Approximately three million German prisoners of war were captured by the Soviet Union during World War II, most of them during the great advances of the Red Army in the last year of the war. The POWs were employed as forced labor in the Soviet wartime economy and post-war reconstruction. By 1950 almost all surviving POWs had been released, with the last prisoner returning from the USSR in 1956.

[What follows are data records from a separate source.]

Relaxed point defects in SbAl2Te2Li (I-4m2)

Each is one defect in a periodic cell, named by the atoms that it adds and removes. Nearby atoms may have rearranged, and its site needn't be the most stable one. Unless it was free, the lattice is the bulk crystal's, which may come from another functional.

Al in place of one Li atom (Al51Li24Sb25Te50, charge +2), relaxed in r2SCAN+rVV10:
150
Lattice="-10.7447 -10.7447 -9.5397 -10.7447 10.7447 -9.5397 10.7447 -10.7447 -9.5397" pbc="T T T"
Te -12.889 -8.594 -25.529
Te -8.609 -8.597 -25.531
Li -8.595 -10.738 -23.852
Li -12.886 -6.447 -23.848
Li -8.598 -6.45 -23.85
Te -10.742 -10.743 -22.171
Te -6.459 -10.741 -22.173
Te -10.745 -6.461 -22.169
Te -6.462 -6.46 -22.171
Al -2.138 -17.101 -20.647
Al -6.459 -12.876 -20.61
Al -2.156 -12.858 -20.632
Al -10.747 -8.603 -20.624
Al -6.435 -8.602 -20.623
Al -2.149 -8.599 -20.634
Al -15.037 -4.328 -20.606
Al -10.749 -4.318 -20.614
Al -6.46 -4.328 -20.607
Al -2.156 -4.343 -20.632
Sb -4.299 -12.895 -19.08
Sb -8.596 -8.603 -19.063
Sb -4.292 -8.601 -19.07
Sb -0.003 -8.601 -19.079
Sb -4.298 -4.307 -19.078
Sb -8.604 -0.001 -19.078
Sb -12.884 -4.31 -19.041
Sb -8.611 -4.312 -19.041
Al -17.222 -2.145 -17.551
Al -0.005 -19.344 -17.536
Al -4.278 -15.055 -17.549
Al -0.005 -15.03 -17.535
Al -4.262 -10.753 -17.525
Al -8.505 -10.737 -17.514
Al -0.001 -10.745 -17.522
Al -12.987 -6.47 -17.513
Al -8.507 -6.471 -17.513
Al -4.262 -6.451 -17.525
Al -0.002 -6.458 -17.523
Al -0.005 -2.173 -17.535
Al -12.909 -2.142 -17.518
Al -8.589 -2.143 -17.518
Al -4.28 -2.145 -17.549
Te -2.144 -15.054 -15.986
Te 2.137 -15.057 -15.988
Te -2.137 -10.751 -15.96
Te 2.134 -10.752 -15.956
Te -2.137 -6.444 -15.96
Te 2.133 -6.444 -15.957
Te -10.747 -2.18 -15.977
Te -15.074 -2.123 -15.998
Te -6.426 -2.125 -15.994
Te -2.145 -2.137 -15.987
Te 2.136 -2.14 -15.987
Te -15.067 2.148 -15.996
Te -10.75 2.143 -15.97
Te -6.429 2.148 -15.993
Te -6.404 -10.774 -15.945
Te -10.745 -6.456 -15.888
Te -6.404 -6.424 -15.946
Li -6.387 -8.595 -14.377
Li -6.394 -12.942 -14.308
Li -2.134 -12.906 -14.306
Li 2.141 -12.909 -14.306
Al -10.751 -8.604 -14.312
Li -2.159 -8.594 -14.303
Li 2.157 -8.594 -14.301
Li -2.133 -4.28 -14.31
Li 2.144 -4.28 -14.308
Li -15.085 -4.245 -14.312
Li -6.394 -4.246 -14.31
Li -15.055 0.015 -14.312
Li -10.742 -0.011 -14.316
Li -6.427 0.015 -14.31
Li -2.139 0.009 -14.31
Li -15.058 4.289 -14.311
Li -10.742 4.304 -14.317
Li -6.427 4.289 -14.31
Li -10.741 -4.234 -14.243
Te -8.608 -8.597 -12.73
Te -12.918 -4.254 -12.676
Te -8.571 -4.254 -12.675
Te -12.9 0.011 -12.659
Te -8.591 0.011 -12.66
Te -12.9 4.28 -12.662
Te -8.591 4.278 -12.663
Te -4.273 -12.926 -12.623
Te -0.001 -12.918 -12.624
Te 4.273 -12.925 -12.623
Te -4.331 -8.6 -12.647
Te -0.004 -8.602 -12.65
Te 4.319 -8.599 -12.642
Te -4.274 -4.278 -12.627
Te 0.001 -4.283 -12.628
Te 4.277 -4.276 -12.627
Te -4.285 0.003 -12.633
Te -4.287 4.284 -12.632
Al -8.619 -10.84 -11.106
Al -4.293 -10.76 -11.102
Al -0.006 -10.751 -11.095
Al 4.28 -10.761 -11.099
Al 8.606 -10.84 -11.107
Al -0.004 -6.452 -11.098
Al -8.619 -6.358 -11.106
Al -4.293 -6.442 -11.102
Al 4.282 -6.439 -11.1
Al -8.599 -2.112 -11.093
Al -4.293 -2.133 -11.07
Al -0.003 -2.141 -11.076
Al -8.605 2.145 -11.093
Al -4.319 2.142 -11.083
Al -8.598 6.4 -11.093
Sb -6.459 -10.736 -9.578
Sb 6.449 -10.736 -9.576
Sb -6.46 -6.464 -9.578
Sb 6.451 -6.461 -9.577
Sb -10.751 -6.447 -9.556
Sb -2.152 -10.747 -9.541
Sb -2.15 -6.458 -9.543
Sb 2.141 -6.458 -9.54
Sb -6.454 -2.15 -9.541
Sb -2.14 -2.151 -9.503
Sb -10.749 -2.141 -9.549
Sb 2.135 -2.149 -9.503
Sb -6.461 2.145 -9.529
Sb -2.154 2.141 -9.524
Sb -10.748 6.43 -9.549
Sb -6.454 6.438 -9.539
Al -6.467 -8.601 -8.005
Al -2.155 -8.602 -7.984
Al 2.146 -8.602 -7.98
Al 6.458 -8.599 -8.004
Al -6.477 -4.312 -8.012
Al -2.165 -4.32 -7.981
Al 2.158 -4.318 -7.98
Al -6.49 -0.008 -7.986
Al -2.242 0.007 -7.972
Al -6.49 4.295 -7.984
Te -4.329 -4.326 -6.458
Te 4.321 -4.324 -6.456
Te -0.002 -4.279 -6.441
Te -4.346 -0.026 -6.403
Te 0.001 -0.007 -6.35
Te -4.345 4.319 -6.403
Li -4.345 -2.198 -4.77
Li -4.366 2.15 -4.831
Li 0.002 -2.221 -4.708
Te -2.151 2.148 -3.19
Te -2.173 -2.199 -3.137
Te 2.17 -2.199 -3.136
Sb -0.007 -0.008 -0.014

One Li vacancy (Al50Li24Sb25Te50, charge -1), relaxed in r2SCAN+rVV10:
149
Lattice="-10.7447 -10.7447 -9.5397 -10.7447 10.7447 -9.5397 10.7447 -10.7447 -9.5397" pbc="T T T"
Te -8.597 -12.889 -25.517
Te -8.597 -8.59 -25.518
Li -8.583 -10.732 -23.85
Li -8.582 -6.436 -23.85
Li -12.88 -6.436 -23.85
Te -6.439 -15.042 -22.18
Te -10.738 -10.749 -22.184
Te -6.439 -10.747 -22.182
Te -10.737 -6.449 -22.184
Te -6.438 -6.449 -22.183
Al -2.145 -17.26 -20.673
Al -6.457 -12.896 -20.623
Al -2.152 -12.92 -20.639
Al -10.746 -8.603 -20.619
Al -6.465 -8.6 -20.623
Al -2.156 -8.601 -20.628
Al -15.039 -4.308 -20.624
Al -10.748 -4.302 -20.629
Al -6.46 -4.306 -20.622
Al -2.154 -4.283 -20.636
Sb -4.301 -12.9 -19.08
Sb -8.602 -8.599 -19.065
Sb -4.308 -8.602 -19.078
Sb -0.002 -8.603 -19.077
Sb -12.891 -4.316 -19.07
Sb -8.607 -4.318 -19.068
Sb -4.303 -4.304 -19.079
Sb -0.006 -4.298 -19.078
Sb -12.9 -0.008 -19.082
Sb -8.6 -0.007 -19.082
Al -0.005 -19.345 -17.54
Al -4.299 -15.056 -17.536
Al -0.003 -15.065 -17.536
Al -4.318 -10.751 -17.52
Al -0.003 -10.757 -17.528
Al -8.658 -10.742 -17.486
Al -12.833 -6.458 -17.486
Al -8.664 -6.459 -17.482
Al -4.323 -6.452 -17.52
Al -0.004 -6.449 -17.527
Al -12.894 -2.162 -17.531
Al -8.604 -2.162 -17.532
Al -17.198 -2.146 -17.537
Al -4.3 -2.146 -17.536
Al -0.004 -2.138 -17.536
Te -6.446 -15.038 -15.982
Te -2.15 -15.038 -15.979
Te 2.148 -15.038 -15.978
Te -6.458 -10.734 -15.974
Te -2.151 -10.74 -15.975
Te 2.152 -10.74 -15.977
Te -6.462 -6.452 -15.973
Te -15.029 -6.449 -15.976
Te -2.154 -6.444 -15.976
Te 2.153 -6.442 -15.977
Te -10.746 -2.163 -15.973
Te -15.046 -2.145 -15.982
Te -6.448 -2.145 -15.983
Te -2.151 -2.145 -15.978
Te -15.042 2.154 -15.978
Te -10.748 2.153 -15.979
Te -6.451 2.153 -15.979
Te -2.153 2.155 -15.977
Te -10.743 -10.592 -15.908
Te -10.748 -6.596 -15.899
Li -10.733 -4.365 -14.356
Li -6.446 -12.877 -14.308
Li -2.14 -12.884 -14.31
Li 2.166 -12.884 -14.311
Li -6.514 -8.588 -14.269
Li -2.146 -8.585 -14.305
Li 2.172 -8.585 -14.307
Li -15.022 -4.295 -14.311
Li -6.443 -4.295 -14.31
Li -2.139 -4.286 -14.31
Li 2.164 -4.286 -14.31
Li -15.03 0.009 -14.311
Li -10.733 0.001 -14.314
Li -6.435 0.008 -14.311
Li -2.136 0.012 -14.31
Li -15.028 4.31 -14.309
Li -10.731 4.317 -14.314
Li -6.435 4.31 -14.311
Te -12.742 -8.599 -12.713
Te -8.743 -8.6 -12.72
Te -4.312 -8.599 -12.651
Te 4.323 -8.598 -12.652
Te -8.601 -12.884 -12.644
Te -4.294 -12.901 -12.641
Te 0.007 -12.894 -12.647
Te 4.305 -12.899 -12.639
Te 0.007 -8.598 -12.645
Te -12.878 -4.315 -12.647
Te -8.599 -4.315 -12.647
Te -4.292 -4.298 -12.64
Te 0.006 -4.301 -12.643
Te -12.887 -0.005 -12.642
Te -8.591 -0.007 -12.642
Te -4.293 -0.003 -12.643
Te -12.884 4.299 -12.641
Te -8.589 4.298 -12.641
Te -4.292 4.293 -12.645
Al -0.005 -10.75 -11.093
Al -8.606 -10.686 -11.133
Al -4.31 -10.748 -11.092
Al 4.301 -10.745 -11.092
Al 8.599 -10.687 -11.13
Al -8.607 -6.517 -11.137
Al -4.31 -6.457 -11.092
Al -0.004 -6.452 -11.092
Al 4.301 -6.455 -11.092
Al -8.599 -2.176 -11.099
Al -4.292 -2.152 -11.082
Al -0.001 -2.154 -11.085
Al -8.595 2.142 -11.089
Al -4.285 2.143 -11.083
Al -8.601 6.461 -11.095
Sb -6.463 -10.743 -9.552
Sb 6.454 -10.744 -9.551
Sb -10.747 -6.456 -9.555
Sb -6.465 -6.46 -9.554
Sb 6.455 -6.457 -9.553
Sb -2.155 -6.451 -9.542
Sb 2.145 -6.451 -9.542
Sb -10.747 -2.163 -9.541
Sb -6.45 -2.158 -9.541
Sb -2.145 -2.142 -9.528
Sb 2.143 -2.141 -9.528
Sb -6.444 2.141 -9.539
Sb -2.146 2.145 -9.526
Sb -6.45 6.442 -9.54
Al -6.45 -8.601 -7.993
Al -2.154 -8.601 -7.991
Al 2.144 -8.601 -7.991
Al 6.442 -8.6 -7.994
Al -6.453 -4.314 -7.997
Al -2.148 -4.297 -7.99
Al 2.143 -4.296 -7.991
Al -6.431 -0.009 -7.982
Al -6.43 4.292 -7.983
Al -2.086 0.002 -7.947
Te -4.301 -4.295 -6.442
Te 0.001 -4.276 -6.431
Te -4.286 0.009 -6.436
Li -4.276 -2.134 -4.769
Li 0.012 -2.063 -4.812
Li -4.207 2.158 -4.736
Te -2.134 -2.137 -3.105
Sb -0.002 -0.001 -0.014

According to Soviet records 381,067 German Wehrmacht POWs died in NKVD camps (356,700 German nationals and 24,367 from other nations). However, estimates by most non-Soviet historians are much higher than the Soviet estimates. A commission set up by the West German government found that 3,060,000 German military personnel were taken prisoner by the USSR and that 1,094,250 died in captivity (549,360 from 1941 to April 1945; 542,911 from May 1945 to June 1950 and 1,979 from July 1950 to 1955). According to German historian Rüdiger Overmans ca. 3,000,000 POWs were taken by the USSR; he put the "maximum" number of German POW deaths in Soviet hands at 1.0 million. Based on his research, Overmans believes that the deaths of 363,000 POWs in Soviet captivity can be confirmed by the files of Deutsche Dienststelle (WASt), and additionally maintains that "It seems entirely plausible, while not provable, that 700,000 German military personnel listed as missing actually died in Soviet custody."